Spanbauer: Immigration ban can only lead to violence


Jill Itzen/Iowa State Daily

The Hoodies and Hijabs rally started at Beardshear Hall, and ended at Parks Library, where students and faculty members spoke. The rally was held on Feb. 9.

Peyton Spanbauer

President Donald Trump signed an executive order last Friday banning immigration into the United States from certain Middle Eastern countries. As an American, I am embarrassed and ashamed of this order. America’s historic greatness is, in part, because of the multitude of cultures and different peoples in our country. Now we are excluding people from the freedoms and rights that being an American provides.

This order is specifically attacking countries that are predominantly Muslim in religion, including Syria, Libya, Iran, Iraq, Yemen, Sudan and Somalia. Immigration from these countries is to stop for 90 days and refugees from Syria are banned altogether.

This ban directly affects people on our campus. People are being kept from seeing their families, their homes and the religious freedoms that our country once offered.

This sends the message to Muslims that they are not welcome in our country — a country that was founded on the basis of religious freedom and inclusion. The simple fact that we are banning refugees is enough to make America look bad.

If we take a step back in history, it’s not too far off to cite similarities with the development of the Nazi Germany state. Hitler, once in power, openly voiced his dislike for the Jews and the toll he thought they took on their society and began banning and labeling them apart from the rest of society. I’m not saying that we’re about to have another Holocaust in 21st century America, simply that this executive order is a strikingly familiar policy.
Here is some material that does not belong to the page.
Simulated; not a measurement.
{"series": "Sb on B's site in different crystals, at a charge of +2, as a scatterer of heat", "what_changes": "the host, in order of its own conductivity", "about": "These values are gathered from the members' own records, and the series may have further members that aren't given here. A pair of members is compared in the methods that have both. The methods disagree on it if two put it in opposite orders, each by more than any stated margin, and it's otherwise too close to tell if one is within that margin. Signs are counted likewise. A percentage is null where the mean size is within the margin. Agreement between methods doesn't show that they're right.", "quantities": [{"quantity": "the thermal resistivity that 1e20 defects per cm³ add at 300 K, in m K/kW", "methods_and_checks": ["Each value is from VASP's force constants in that method, our T-matrix for one defect, and phono3py's Boltzmann equation. HSE06 and PBEsol take part of their force constants from r²SCAN, so the three aren't independent. Scattering by free carriers is left out, and for dopants that give them the measured added resistivity is typically four times r²SCAN's. For other impurities r²SCAN's is typically off by a factor of 1.6, either way. Both missed our pass mark of 1.5. Defects nearly always lower the conductivity, so the tally of signs says little here."], "members": [{"member": "BP", "r²SCAN": 5.23, "HSE06": 4.87, "PBEsol": 5.17}, {"member": "cubic BN", "r²SCAN": 2.14, "HSE06": 2.04, "PBEsol": 2.1}, {"member": "BAs", "r²SCAN": 6.3, "HSE06": 6.01, "PBEsol": 6.13}], "agreement": {"all methods": {"on_each_member's_sign": {"agree": 3, "disagree": 0}, "on_each_pair's_order": {"agree": 3, "disagree": 0}}, "HSE06 against r²SCAN": {"on_each_member's_sign": {"agree": 3, "disagree": 0}, "on_each_pair's_order": {"agree": 3, "disagree": 0}, "mean_difference": -0.25, "mean_absolute_difference_as_percent_of_the_mean_size": 5.5, "mean_absolute_difference_in_changes_between_members_as_percent_of_their_mean_size": 6.3}, "PBEsol against r²SCAN": {"on_each_member's_sign": {"agree": 3, "disagree": 0}, "on_each_pair's_order": {"agree": 3, "disagree": 0}, "mean_difference": -0.09, "mean_absolute_difference_as_percent_of_the_mean_size": 2.0, "mean_absolute_difference_in_changes_between_members_as_percent_of_their_mean_size": 3.1}}}, {"quantity": "the fall in the conductivity, as a mean over directions, at 300 K with 1e20 defects per cm³, in per cent", "methods_and_checks": ["Each value is from VASP's force constants in that method, our T-matrix for one defect, and phono3py's Boltzmann equation. HSE06 and PBEsol take part of their force constants from r²SCAN, so the three aren't independent. Scattering by free carriers is left out, and for dopants that give them the measured added resistivity is typically four times r²SCAN's. For other impurities r²SCAN's is typically off by a factor of 1.6, either way. Both missed our pass mark of 1.5. Defects nearly always lower the conductivity, so the tally of signs says little here."], "members": [{"member": "BP", "r²SCAN": 71.2, "HSE06": 72.3, "PBEsol": 71.9}, {"member": "cubic BN", "r²SCAN": 63.6, "HSE06": 64.9, "PBEsol": 64.6}, {"member": "BAs", "r²SCAN": 90.2, "HSE06": 90.7, "PBEsol": 88.5}], "agreement": {"margin": 1.0, "all methods": {"on_each_member's_sign": {"agree": 3, "disagree": 0}, "on_each_pair's_order": {"agree": 3, "disagree": 0}}, "HSE06 against r²SCAN": {"on_each_member's_sign": {"agree": 3, "disagree": 0}, "on_each_pair's_order": {"agree": 3, "disagree": 0}, "mean_difference": 0.967, "mean_absolute_difference_as_percent_of_the_mean_size": 1.3, "mean_absolute_difference_in_changes_between_members_as_percent_of_their_mean_size": 3.0}, "PBEsol against r²SCAN": {"on_each_member's_sign": {"agree": 3, "disagree": 0}, "on_each_pair's_order": {"agree": 3, "disagree": 0}, "mean_difference": 0.0, "mean_absolute_difference_as_percent_of_the_mean_size": 1.5, "mean_absolute_difference_in_changes_between_members_as_percent_of_their_mean_size": 10.2}}}, {"quantity": "the guest's mean stiffness against being moved alone, as a change in per cent from that of the atom that it replaces", "methods_and_checks": ["Each value is from VASP's force constants in that method, our T-matrix for one defect, and phono3py's Boltzmann equation. HSE06 and PBEsol take part of their force constants from r²SCAN, so the three aren't independent. Scattering by free carriers is left out, and for dopants that give them the measured added resistivity is typically four times r²SCAN's. For other impurities r²SCAN's is typically off by a factor of 1.6, either way. Both missed our pass mark of 1.5."], "members": [{"member": "BP", "r²SCAN": 21.0, "HSE06": 19.0, "PBEsol": 15.0}, {"member": "cubic BN", "r²SCAN": 67.0, "HSE06": 64.0, "PBEsol": 60.0}, {"member": "BAs", "r²SCAN": 19.0, "HSE06": 17.0, "PBEsol": 13.0}], "agreement": {"margin": 2.0, "all methods": {"on_each_member's_sign": {"agree": 3, "disagree": 0}, "on_each_pair's_order": {"agree": 2, "disagree": 0, "too_close_to_tell": 1}}, "HSE06 against r²SCAN": {"on_each_member's_sign": {"agree": 3, "disagree": 0}, "on_each_pair's_order": {"agree": 2, "disagree": 0, "too_close_to_tell": 1}, "mean_difference": -2.33, "mean_absolute_difference_as_percent_of_the_mean_size": 6.5, "mean_absolute_difference_in_changes_between_members_as_percent_of_their_mean_size": 2.1}, "PBEsol against r²SCAN": {"on_each_member's_sign": {"agree": 3, "disagree": 0}, "on_each_pair's_order": {"agree": 2, "disagree": 0, "too_close_to_tell": 1}, "mean_difference": -6.33, "mean_absolute_difference_as_percent_of_the_mean_size": 17.8, "mean_absolute_difference_in_changes_between_members_as_percent_of_their_mean_size": 2.1}}}]}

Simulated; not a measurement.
{"formula": "Tb3WO6(BO3)", "space_group": "P6_3", "property": "surface energy and band edges", "of": {"face": "(1 1 -2 1)", "terminations": ["4 O, with TbWO3 at 0.53 Å beneath it as cut", "O, with O2B at 0.21 Å beneath it as cut"]}, "method": {"name": "r²SCAN on a slab", "program": "our DFT code"}, "notes": ["The cut breaks 13.9 Tb–O (2.26 to 2.60 Å), 2.0 W–O (1.87 to 1.98 Å) and 1.0 B–O (1.37 Å) bonds per nm², for the two new faces together.", "The slab's two sides differ, so its energy and stress are their means, and any pair of numbers is in the order of the terminations.", "The slab is bare and stoichiometric. A learned potential (PET-OMat) chose its cut.", "The values leave out spin–orbit coupling.", "The remaining notes are on the crystal's structure and ground state.", "Tb is calculated as trivalent, with its 4f electrons held in the core, so their moment and levels are left out. Its PAW file is pslibrary's, regenerated with an added f projector that was set by agreement with VASP.", "Tb's filled 4f level can really lie above the anions' bands, and narrow the gap greatly.", "The gap in r²SCAN is usually too narrow, unless a real 4f level lies inside it.", "The ground state's values with spin–orbit coupling are our DFT code's without it, plus the changes that VASP finds in r²SCAN, since our DFT code can't add it with our PAW files that hold 4f electrons in the core."], "caution": "Some of these results are doubtful; see the notes after them.", "structure": {"cell": {"a": 8.478, "c": 5.363}, "sites": [["Tb", "6c", 0.0833, 0.358, 0], ["W", "2b", "1/3", "2/3", 0.458], ["B", "2a", 0, 0, 0.3368], ["O", "6c", 0.0523, 0.181, 0.3462], ["O", "6c", 0.1337, 0.619, 0.2245], ["O", "6c", 0.1977, 0.7315, 0.6653]], "relaxed_in": "r²SCAN", "starting_structure": "a calculated one from the Materials Project", "slab": {"atoms": 168, "thickness_A": 20.0, "surface_cell": {"a": 10.03, "b": 10.03, "gamma": 94.1}}}, "values": {"mean_surface_energy_J_per_m2": null, "ionisation_energy_eV": null, "electron_affinity_eV": null}, "ground_state": {"method": "r²SCAN", "program": "our DFT code", "energy_above_hull_meV_per_atom": 3, "magnetic_order_without_4f_moments": "none"}, "notes_on_the_results": {"notes": ["As cut, the slab has an electric field inside, from a polar cut or from charge that passes between its sides, and it wasn't relaxed. Another termination of this face needn't have one. Such a field tilts a slab's levels, and makes its energy depend on its thickness. So its figures are unreliable, and none is given as a value."], "on_the_method": {"known_error": "None applies, since it gives no value."}}, "run_times": {"this_property": ["The learned potential PET-OMat, first guess at the structure, which DFT may not use (28 atoms): 9 s on 4 vCPUs (AMD EPYC).", "The learned potential PET-OMat, screening and relaxations of candidate slabs, 5 runs: from 3.0 min (at most 128 atoms, 1 face) to 15 min (at most 128 atoms, 8 faces) on 16 vCPUs (AMD EPYC), summing to 37 min.", "Our DFT code, r²SCAN relaxation in a fixed cell, 6 runs (6 k-points, cell with vacuum): from 20 s (56 atoms, 9 steps) to 2.3 min (140 atoms, 6 steps) on 16 vCPUs, summing to 7.2 min.", "Our DFT code, r²SCAN single point, 19 runs: from 10 s (56 atoms, 6 k-points, cell with vacuum) to 17 min (168 atoms, 36 k-points, cell with vacuum) on 16 vCPUs, summing to 63 min.", "Our DFT code, r²SCAN single point, 4 runs (28 atoms): from 40 s (48 k-points) to 64 s (36 k-points) on 4 vCPUs (Intel Xeon), summing to 3.5 min.", "Our DFT code, r²SCAN single point with band energies, 3 runs (cell with vacuum): from 92 s (84 atoms, 12 k-points, bands at 22 k-points) to 4.7 min (140 atoms, 8 k-points, bands at 18 k-points) on 16 vCPUs (Intel Xeon), summing to 8.4 min.", "Our DFT code, r²SCAN single point with band energies (28 atoms, 36 k-points, bands at 1 k-point): 36 s on 4 vCPUs (Intel Xeon).", "Our DFT code, HSE06 single point with band energies (28 atoms, 36 k-points, bands at 2 k-points): 2.0 min on 16 vCPUs (AMD EPYC).", "Our DFT code, HSE06 single point, 3 runs (cell with vacuum): from 11 min (56 atoms, 6 k-points) to 32 min (84 atoms, 3 k-points) on 16 vCPUs (AMD EPYC), summing to 54 min.", "Together these used 46 vCPU-hours.", "These runs were for 7 cuts of its faces together."]}}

Protests have sprung up all over the country in opposition to this latest announcement, from outside the White House to John F. Kennedy International Airport in New York. Trump also faced opposition in Congress as only 154 of the 536 members of Congress were in favor of the travel ban.

Immigrants’ response to the travel ban was predictable. Anger and confusion drove them to file lawsuits and lawyer up.

More than 55 people were detained at six airports across the country on Saturday following the ban. A lawyer representing two Iraqi men who were detained at the JFK airport said that one of the men was an interpreter for U.S. troops overseas and noted the irony of him not being allowed into the country he works for. 

And that’s exactly what this ban is: ironic. America was founded on the basis of religious freedom as brave men and women came to this new land to escape religious persecution. Now, we have blatantly targeted and pointed fingers at a specific religion and people because of some extreme actions and beliefs held by a small minority of said population.

To ostracize a religion and a whole group of people breeds hate. The president of the United States attempting to ban Muslim immigrants from U.S. borders provides the notion that Islamophobia and Muslim stereotyping is acceptable as a society to partake in. It creates an atmosphere of anger and hate that can only lead to violence and destruction.